Another swooping turn full of positive-Gs brings you to a specialty of Intamin brand coasters: the bunny hop with a twist. A bunny hop is a short hill taken at high speed. It usually involves coming up out of your seat for some nice airtime. These, however, are a bit different in that the track is angled to one side coming up the hill, then angled the other direction on the way down. The crest of the hill has the transition. This happens on a lot of Intamin coasters, but those are all narrow, two-across seating trains. These are wide trains - and the edge seats are about to get batshit crazy.
This is the moment that separates those who like the edge seats from those who like the center.

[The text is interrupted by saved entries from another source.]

Computed values

Cl on C's site next to interstitial H in 4H-SiC in P63mc (4H polytype, charge 0, Cs symmetry, local vibrational mode: the 2nd highest of 3, a bend or wag of H across its bond to Si) was studied in r²SCAN, where its KE(defect H)/KE(mode) equals 0.94 and its angle of the mode eigenvector to the crystallographic c axis at the defect's hydrogen atom equals 90 degrees. The H-vacancy pair (H_i–V_O) in theta-Al2O3 (charge -1, at a 3-fold site of O, Cs symmetry, local vibrational mode: the 2nd highest of 3) was studied in r²SCAN, where its KE(defect H)/KE(mode) equals 0.96. Within r²SCAN, the vacancy-B pair (V_Si–B_Si) in zinc-blende Si0.5Ge0.5 in No. 216 (an ordered alloy, charge -1, Cs symmetry, local vibrational mode: the highest of 3, mainly a stretch of Ge-B) (remark: another spin is lower in r2SCAN) is found to have a KE(defect B)/KE(mode) of 0.93, a kinetic energy fraction of the mode localized on a Ge neighbor at 2.10 Å from the defect B of 0.04 and a displacement angle θ relative to ⟨100⟩ (defect B) of 26 degrees. The H-Si pair (H_i–Si_Ga) in GaN (charge 0, Cs symmetry, local vibrational mode: the 8th highest of 11, mostly of atoms other than the defect's H and Si, in a phonon gap) was studied in r²SCAN, where its kinetic energy distribution (KED) fraction for the more strongly contributing of 2 N atoms located 1.82 Å from the defect Si equals 0.44, its fractional contribution to the kinetic energy of the mode from one nitrogen atom located 1.94 Å from the defect silicon equals 0.20, its KE(N)/KE(mode) for N at 1.82 Å from defect Si (lower ratio of 2 such atoms) equals 0.14 and its KE(defect Si)/KE(mode) equals 0.05.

Simulation summary

RPBE run on fcc Rh Σ7 (321)[-111] symmetrical tilt boundary containing H, solute concentration at the boundary of 1 atom/0.81 nm² (remark: the same calculation in r2SCAN missed its lab check) finished: E_seg,min (from a bulk Rh interstitial site, negative if bound) = -0.22 eV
Crystal & Symmetry & Case & Method & ρ₀ × λ, isotropic constant electron mean free path [×10⁻¹⁶ Ω m²] \\
\hline
Tl₃Ca & Pm-3m, No. 221 & at the r2SCAN equilibrium geometry & r2SCAN with spin–orbit coupling & 15.9 \\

Calculated properties

ordered Mg$_{0.25}$Hg$_{0.25}$Cd$_{0.5}$Se in #121
functional: HSE06 with spin-orbit coupling
HSE06 direct–fundamental gap difference including SOC: 0.00 eV
HSE06 band gap reduction due to spin-orbit coupling: 0.13 eV

Ta$_{7}$Se$_{2}$S in #12
functional: r2SCAN+rVV10
shear elastic modulus: 67 GPa
Young's modulus of elasticity: 169 GPa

It also creates a division of those who like the left side and those who like the right. The experience is different for all those folks. Center-seat riders get much the same experience as they would on the others with this maneuver, lean right on the way up, pop up out of your seat, lean left on the way down. Right-edge riders, though, get catapulted over the top like a circus acrobat on a teeter-totter as the wide train flings that side of the train up on the twist. Left-edge riders get the opposite effect, riding the high side on the way up, then having their seat yanked from under them on the twist. It's all great and very intense, but you don't have time to savor it long, as another riotous airtime hill is dead ahead.

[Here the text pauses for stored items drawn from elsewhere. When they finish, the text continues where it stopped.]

We ran HSE06 on hexagonal CaAuAs (P6̄m2) and found that its density of states within about 0.2 eV of the Fermi energy is 0.176 states/eV per atom and its mean Fermi speed is 5.837 10⁵ m/s.

When monoclinic C₂H₄N₂NiO₄ (P2₁/c) is calculated with HISS (remark: not the ground state), the calculated bandgap energy is 6.1 eV.

We ran MS2 on trigonal Mg₃ZnSeTe₃ (P3m1) and found that its volume per atom is 30 A^3/atom.

We ran r2SCAN+D3(BJ) on tetragonal CSe₂ (P4₂/mnm) (remark: doubtful) and found that its unit-cell parameter a is 5.775 Å and its lattice constant c is 5.567 Å.

We ran TM on tetragonal Mn₂FeNi₂CoAl₂ (P4̄m2) (lattice parameters set to Mn₂FeIr₂CoAl₂ values) and found that its magnetization M is 1.1 Bohr magnetons per atom.

When AlGaN2 (P-3m1) is calculated with M05, the calculated bandgap energy is 3.9 eV.

When trigonal K₃BiAs₆Se₁₂ (P3̄) is calculated with r2SCAN, the m_e* is 0.36 m₀.

We ran GAM on trigonal Co₃CuMg₂ (P3m1) (at 4.5 gigapascals) and found that its density of states within about 0.2 eV of the Fermi energy is 0.829 states/eV per atom, its spin polarisation of the electronic states near the Fermi level is -62.02 % and its largest atomic spin magnetic moment is 1.830 μB.

We ran r2SCAN on trigonal TiV₃In₂Ge₂ (P3m1) and found that its volume per atom is 18 A^3/atom.

When V2Rh2GaAl (P-6m2) is calculated with r2SCAN, the density is 8.225 g/cm^3, the avg. NN distance r_NN is 2.457 Å, the unit-cell parameter a is 4.347 Å, the lattice constant c is 4.989 Å and the mean distance between the vanadium site and the 14 closest atoms is 2.759 Å.

When rhombohedral InCu₂Sn₄ (R3̄m) is calculated with r2SCAN, the calculated bandgap energy is 0.0 eV.

When C6H4F4Br2P2 (P-1) (at 1.5 GPa) is calculated with PET-OMAD-S+D3(BJ) (machine-learned potential), the volume per atom is 13 A^3/atom.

Computed values

Crystal  Symmetry  Functional  Quadrupole coupling size (In) [MHz]  Highest NQR line (In) [MHz]  Field gradient Vzz (B) [×10²¹ V/m²]  Field gradient's asymmetry (B)  Quadrupole coupling size (B) [MHz]  Highest NQR line (B) [MHz]
KIn(BF4)2  P-3  r²SCAN  4.03  0.671  -0.052  0.00  0.051  0.025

That last moment of insanely strong negative-Gs leads to a slight left turn and the brakes. Riders are breathless and giddy, some in various states of disorientation with an unmistakeable look of "dafuq did I just do?" on their faces. The other thing you notice is that the lap bars have tightened during the ride on those turns, but thankfully they ratchet back up a couple of inches on the brake run, so there's not much discomfort - even on repeat rides. I'd heard that the restraints were different during the inaugural season and that they were quite uncomfortable, even to the point of ruining the ride experience. It seems that Hersheypark addressed those issues, as I rode nearly 20 times in half a day without any problems. You know what? The 20th ride was just as good as the first. That's how you know you've got a winning coaster.
Skyrush is nestled down in a valley with the old Comet wood coaster and two other steel coasters and it has a commanding presence there - as well it should. It is one of the most crazy, intense rides in the world, with extreme G-forces, challenging turns, and one of the best first drops anywhere. It's pretty much everything I want in a steel coaster, and more. Lots more!